Originally Posted by
hybridbkrdr
I mean at what cost or quality level does a bicycle go from being a BSO to a "real" bicycle? [...] But, other bicycles with Acera with disc brakes and suspension forks can sell for $600. So, where do you draw the line?
Or, is it more specific things like whether a bike has a threadless headset and cassette instead of a threaded headset and freewheel?
I completely understand your question. I would say that if you can determine at a glance what the components are (make/model) then I say leans toward "real" bike, but by then you're guaranteed to 1) be a an LBS, 2) have that 1 in 1000 bike at a dept store that costs $300 plus (saw a bike at Target with SRAM X3 all over, Cane Creek headset. . asking $320 for it). For me though, I glance at one thing and one thing only:
Shifters. Trigger over GRIP/Revo. Ergo/STI/DoubleTap. Jury still out on MICROShift, but I have a feeling they're not terrible ( I wouldn't turn down a donor / evaluation set, for sure)
A lot of components at the lower price points (say, RD-2300 vs RD 3400 vs RD-4500) are basically the same and you're lesser quality finish, getting more steel instead of aluminum alloy.

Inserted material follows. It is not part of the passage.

0.8694], ["O", 0.4802, 0.5258, 0.843], ["O", 0.8078, 0.7285, 0.6927], ["O", 0.2231, 0.1885, 0.7909], ["Si", 0.7532, 0.1974, 0.6517], ["Be", 0.2515, 0.4857, 0.6629], ["Si", 0.9872, 0.659, 0.9485], ["O", 0.9568, 0.4743, 0.8724], ["O", 0.3124, 0.3318, 0.8771], ["O", 0.6083, 0.2929, 0.9605], ["O", 0.2224, 0.0969, 0.837], ["O", 0.2653, 0.0822, 0.8934], ["O", 0.5438, 0.5777, 0.7878], ["Be", 0.2924, 0.0632, 0.8616], ["O", 0.6625, 0.1787, 0.6798], ["Be", 0.7985, 0.6466, 0.9081], ["O", 0.6646, 0.7862, 0.6359], ["Si", 0.6488, 0.3412, 0.9282], ["O", 0.6587, 0.4972, 0.9242], ["Si", 0.6821, 0.7392, 0.7082], ["Si", 0.8451, 0.8978, 0.8844], ["Si", 0.0344, 0.2026, 0.6608], ["O", 0.9203, 0.6522, 0.733], ["O", 0.1268, 0.789, 0.9602], ["O", 0.7873, 0.5802, 0.8771], ["O", 0.7501, 0.3201, 0.6332], ["Si", 0.6746, 0.9722, 0.7418], ["O", 0.9914, 0.5651, 0.6367], ["O", 0.5632, 0.2407, 0.9024], ["Si", 0.8338, 0.2642, 0.7691], ["O", 0.2568, 0.1272, 0.9636], ["O", 0.7343, 0.8932, 0.7217], ["O", 0.1478, 0.3428, 0.6414], ["Be", 0.2121, 0.0489, 0.8059], ["O", 0.4502, 0.2196, 0.7713], ["O", 0.1811, 0.7103, 0.862], ["O", 0.8104, 0.3849, 0.9205], ["O", 0.0038, 0.3173, 0.9176], ["Si", 0.2852, 0.2253, 0.9029], ["O", 0.3801, 0.6283, 0.6399]]}, "definitions": "The barrier for holes is the channel's valence edge less the insulator's, and that for electrons is the insulator's conduction edge less the channel's. By our own rule, the glass's valence edge passes over one filled level for every 20 anions, which in oxides usually puts it 0.2 to 0.7 eV under the highest, and with nitrogen can put it further. Its conduction edge passes over up to as many empty levels that are spread over fewer than ten atoms.", "run_times": ["r²SCAN and HSE06 on the channel's crystal (4 atoms): 11 s on 16 vCPUs (Intel Xeon).", "melt, quench and vibrations of the glass with PET-MAD, 6 runs (126 atoms): 2,245 to 2,468 s each on 4 vCPUs (AMD EPYC).", "r²SCAN relaxation of the glass in the DFT code, 6 runs (126 atoms): 110 to 371 s each on 16 vCPUs (AMD EPYC).", "levels of the glass in the DFT code, once with HSE06 and twice with dielectric-dependent PBE0, 6 runs (126 atoms): 200 to 376 s each on 16 vCPUs (AMD EPYC, Intel Xeon).", "melt and quench of the insulator on the channel with PET-MAD, 10 runs (303 atoms): 784 to 2,208 s each on 16 vCPUs (AMD EPYC, Intel Xeon).", "r²SCAN relaxation of the stack in the DFT code, 10 runs (393 atoms): 309 to 665 s each on 16 vCPUs (AMD EPYC, Intel Xeon)."]}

Prefer minimum Altus or 2300 level (anything SRAM). Cassettes are better than freewheels. Prefer threadless headsets over threaded (1 1/8 sized just easier to work with now-a-days parts-wise), prefer cartridge bottom brackets over traditional cup and cone. Tektro brakes are fine. KMC chains are fine. Kenda tires are fine.
But all that is meaningless if the frame sucks. Good thing is, that's less or a probability. . at lower prices you'll get something closer to overbuilt than not, just heavy-ish.